Gun control groups are bracing because they figure they’re about to lose another major case before the Court, one that will have long-lasting ramifications on their efforts in all 50 states.
Pro-Second Amendment groups are getting the champaign chilled because even a narrow ruling is likely to be a big win for gun rights throughout the nation.
But some are skeptical, apparently.
In July, a conservative commentator wrote that we should be happy that the Supreme Court is less bad now than at any time during the last 50 years. Another view is that we live in the present, thus should support the court when it rules correctly and oppose it when it rules incorrectly or refuses to rule out of fear of Democrats’ court-packing and term-limit threats, or because no one on the court is comfortable with Americans being armed to the extent the Framers intended.
We may find out which view of the court is more insightful in NYSRPA. If there are five justices who care about original intent, New York will lose, because its law is at odds with the Second Amendment’s text and legislative history, and the history of the right to arms leading to the amendment’s adoption, and it denies New Yorkers their Fourteenth Amendment right to equal protection under the law.
But that’s a big “if.” In Heller, Chief Justice John Roberts and Justices Samuel Alito and Clarence Thomas were part of the majority that rejected original intent to justify banning guns quintessentially within the scope of the right to arms.
Honestly, that’s a fair point.
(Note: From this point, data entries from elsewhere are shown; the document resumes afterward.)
Computed values

We ran SevenNet-0 (machine-learned potential) on CaPb2Se3 (Immm, #71) and found that its bulk modulus K is 44 GPa.
When AgGaSeS (Pmm2, #25) (superlattice with 3/3 periodicity) is calculated with SevenNet-0+D3(BJ) (machine-learned potential), the E_form is -0.48 eV atom⁻¹.
When SrCaNb2O6 (P4/mmm, #123) (superlattice with 2/2 periodicity) is calculated with HSE06, the average DOS within approximately ±0.4 eV of the Fermi level is 0.214 states/eV per atom.
When Ge2HfZrO6 (Pc) (2 + 2 superlattice) is calculated with LDA (remark: doubtful: it includes the strain energy of another functional's geometry), the E_form is -2.76 eV atom⁻¹.
We ran GLLB-SC on Ga4TeSeS2 (P3m1, #156) (superlattice with 2/2 periodicity) and found that its effective mass of electrons is 0.21 m_e.
When TiCo2Pt (P4/mmm, #123) is calculated with BEEF-vdW, the average DOS within approximately ±0.4 eV of the Fermi level is 0.911 states/eV per atom, the spin polarization around the Fermi energy is -63.16 % and the largest single-site spin moment (m_max) is 1.128 μ_B.
When V3Cr3Sn2 (R-3, #148) (superlattice with 2/2 periodicity) is calculated with HSE06, the E_form is 0.43 eV atom⁻¹.
When FeRhPt (I4mm, #107) is calculated with v2-sregTM (remark: not the ground state), the total magnetic moment per atom is 1.10 Bohr magnetons per atom.
We ran HSE06 on Ru2Si (Pnma) (remark: doubtful: it includes the strain energy of another functional's geometry) and found that its E_form is -0.51 eV atom⁻¹.
We ran TM on Na2Sr2ZnHgBi2 (P-4m2, #115) (superlattice with 3/3 periodicity) and found that its calculated band gap is 0.26 eV.
Experimentally, NbSn0.3333 (alloy, Pm-3n) has a formation enthalpy of -0.1678 eV/atom (298 K, Knudsen effusion mass spectrometry at high temperature). We ran r²SCAN+D3(BJ)-ATM on A15 Nb3Sn (Pm-3n) and found that its E_form is -0.24 eV atom⁻¹.
When Ti2Ni3 (Cmcm) is calculated with PBEsol, the average DOS within approximately ±0.4 eV of the Fermi level is 0.801 states/eV per atom.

Calculated properties

Crystal; Space group; System; Method; Remark; Result
zinc-blende ZnS; F-43m, No. 216; Ta_Zn, substituted fraction x = 1/27; DFT (r2SCAN); doubtful: the moment doesn't fit the electron count, so bands are partly filled on this k-mesh; "total spin moment per cell 2.75 μ_B; largest single-site spin moment (m_max) 1.310 μ_B"
Cd4ZnS4Te; Cm; neutral Cd vacancy (site 2 of 4), 30-atom cell, from the pure elements; DFT (LDA); doubtful: it includes the strain energy of another functional's geometry; formation energy E_f 1.77 eV
Cs2TlCl5; I4mm; -; DFT (r2SCAN); -; electron band mass 0.70 mₑ
monoclinic BiKO2; C2/c, No. 15; Si_Bi, substituted fraction x = 1/8; r2SCAN+rVV10; -; ΔE_sub -2.79 eV
CaAu4Ag2; I4/mmm; (101) surface, 12.8 Å film; DFT (r2SCAN); -; "average nearest-neighbor distance 2.811 Å; separation of the film's two opposite outermost atomic planes 11.00 Å; shortest interatomic distance 2.714 Å"
rhombohedral BaGe7P12; R-3, No. 148; As_P (site 1 of 2), substituted fraction x = 1/24; MACE-MPA-0+D3(BJ) (machine-learned potential); -; ΔE_sub 0.09 eV
MnAsSe4; -; Ti substituting for Mn in a sheet, 16.7% Ti; HISS; -; "total spin moment per cell 12.93 μ_B; largest single-site spin moment (m_max) 3.552 μ_B"
orthorhombic ordered In0.875Al0.125As; Pmm2, No. 25; neutral As_In (site 3 of 5), 32-atom supercell, elemental reference states; hybrid DFT (HSE06); doubtful: it includes the strain energy of another functional's geometry; formation energy E_f 2.10 eV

With RPBE at r2SCAN's lattice, we obtain for the Y-H pair (Y_{Hf}–H_{i}) in ordered Hf0.5Zr0.5O2 (space group Pc, no. 7) (C1-symmetric defect in the -2 charge state, polar orthorhombic host with alternating hafnium and zirconium (001) planes) a bond length r(H–Zr) in the defect centre of 1.992 angstrom.
Calculations on the Al-H pair (Al_{Zr}–H_{i}) in m-zirconia (charge state -2, C1 symmetry) with r2SCAN yield a shortest defect bond length d_H-Zr from a single-k-point calculation in the 72-site supercell of 1.968 angstrom, an average Al–O bond length (4 bonds of the defect Al, 72-site supercell, single k-point) of 1.903 angstrom and a net μ_spin of 0 μB.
crystal; symmetry; system; method; result
BaMgIn3; I-4m2; +0.5% biaxial strain in the (001) plane; r2SCAN; "a 4.863 Å; c 12.57 Å; crystallographic density D_x 5.656 g/cm³; average distance from each atom to its closest neighbor 3.082 Å; distance from barium to the closest atom in its first coordination shell 3.726 Å; longest center-to-vertex distance in the Ba coordination polyhedron 3.973 Å"
La2AgIn3; P3m1; at 3 GPa; r2SCAN; "a 4.862 Å; c 7.781 Å; crystallographic density D_x 7.611 g/cm³; average distance from each atom to its closest neighbor 2.998 Å; distance from indium to the closest atom in its first coordination shell 2.847 Å; longest center-to-vertex distance in the In coordination polyhedron 3.737 Å"
MgZn₂O₃; I4/mmm; 1.5 GPa; r2SCAN; "a 3.000 Å; c 12.71 Å; crystallographic density D_x 5.894 g/cm³; average distance from each atom to its closest neighbor 2.110 Å; distance from oxygen to the closest atom in its first coordination shell 2.099 Å; longest center-to-vertex distance in the O coordination polyhedron 2.133 Å"
ordered AlAs₀.₅Sb₀.₅; I4̄2d; +1.2% (001) biaxial strain; r2SCAN; "a 6.004 Å; c 11.68 Å; crystallographic density D_x 3.953 g/cm³; average distance from each atom to its closest neighbor 2.534 Å; distance from antimony to the closest atom in its first coordination shell 2.672 Å; longest center-to-vertex distance in the Sb coordination polyhedron 2.672 Å"
Rb₂TeS₂; Cmc2₁; +1% (001) biaxial strain; r2SCAN; "a 7.798 Å; length of lattice vector b 10.91 Å; c 7.869 Å; crystallographic density D_x 3.599 g/cm³; average distance from each atom to its closest neighbor 2.830 Å; distance from rubidium to the closest atom in its first coordination shell 3.435 Å"
MgZnO2; I41/amd; -2.25% biaxial strain in the (001) plane; r2SCAN; "a 4.133 Å; c 8.717 Å; crystallographic density D_x 5.429 g/cm³; average distance from each atom to its closest neighbor 2.067 Å; distance from oxygen to the closest atom in its first coordination shell 2.067 Å; longest center-to-vertex distance in the O coordination polyhedron 2.238 Å"
HgAsP; R3m; -; PBEsol; "a 3.390 Å; c 21.50 Å; crystallographic density D_x 7.132 g/cm³; average distance from each atom to its closest neighbor 2.709 Å"
NaAg₂InCl₆; R3; -1.5% (0001) biaxial strain; r2SCAN; "a 6.707 Å; c 18.52 Å; crystallographic density D_x 3.910 g/cm³; average distance from each atom to its closest neighbor 2.576 Å; distance from chlorine to the closest atom in its first coordination shell 2.528 Å; longest center-to-vertex distance in the Cl coordination polyhedron 2.920 Å"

DFT results

Q: What does transition-state theory on rev-vdW-DF2//r2SCAN+rVV10 (no better than guessing on published processes) give for the initial uptake of bis(ethylbenzene)molybdenum after the inhibitor 3-hexyne (100 Pa; a full layer wherever it stays) on bare W(110) versus amorphous Si3N4 with 4.3 NH2 and 4.3 NH per nm² (p_precursor = 10 Pa) (remark: this method missed its lab check on sticking probabilities; first steps on ideal surfaces, not a film's selectivity; one patch of a glass that a learned potential made; the slab has a lower form; this approach missed its lab check on selectivity; uptake on Si3N4 is rough; uptake on W(110) is rough)?
A: The log10 of the relative uptake rate on W(110) versus Si3N4 at 150 °C is -0.1, the log10 of the relative uptake rate on W(110) versus Si3N4 at 250 °C is -0.1 and the log10 of the relative uptake rate on W(110) versus Si3N4 at 350 °C is -0.1.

All three of those were part of that decision.
Yet the question you have to ask yourself is why?
The way SCOTUS reaches its decisions isn’t something that just happens. They have to develop enough consensus around a single position so that a majority can be reached one way or the other.
With a 4-4 Court, someone has to be wooed to one side or another. With Heller, there’s reason to believe that part of that wooing process involved a concession that wouldn’t overturn things like the machine gun restrictions in the National Firearms Act. Some indications are that Roberts wanted something along those lines.
Justice Thomas has been pretty adamant about his support for the Second Amendment. Likewise, Justice Alito actually was part of the dissent in a Third Circuit case that upheld the federal machine gun ban. While he’s ruled to uphold convictions of people who broke various gun laws, that’s really not on the table right now. This is someone being denied their constitutional right to bear arms.
That leaves Chief Justice John Roberts…however, with the three additions to the Court–all of whom have pretty solid Second Amendment records–Roberts can side with the more liberal justices and it really won’t matter.
Of course, I could be wrong. Alito might side with the liberals and Roberts jump with Thomas and the others.
However, I’m not sure there’s really all that much to worry about unless you’re expecting constitutional carry across the board. Much as I’d enjoy that, I don’t think we’ll see that. Whether it’s because Alito isn’t quite as ready to embrace all of the Second Amendment as some others or whether it’s because Roberts somehow manages to rein in the others or whether it’s something else, it doesn’t matter.
Right now, worrying about how SCOTUS will break just doesn’t seem worth the effort.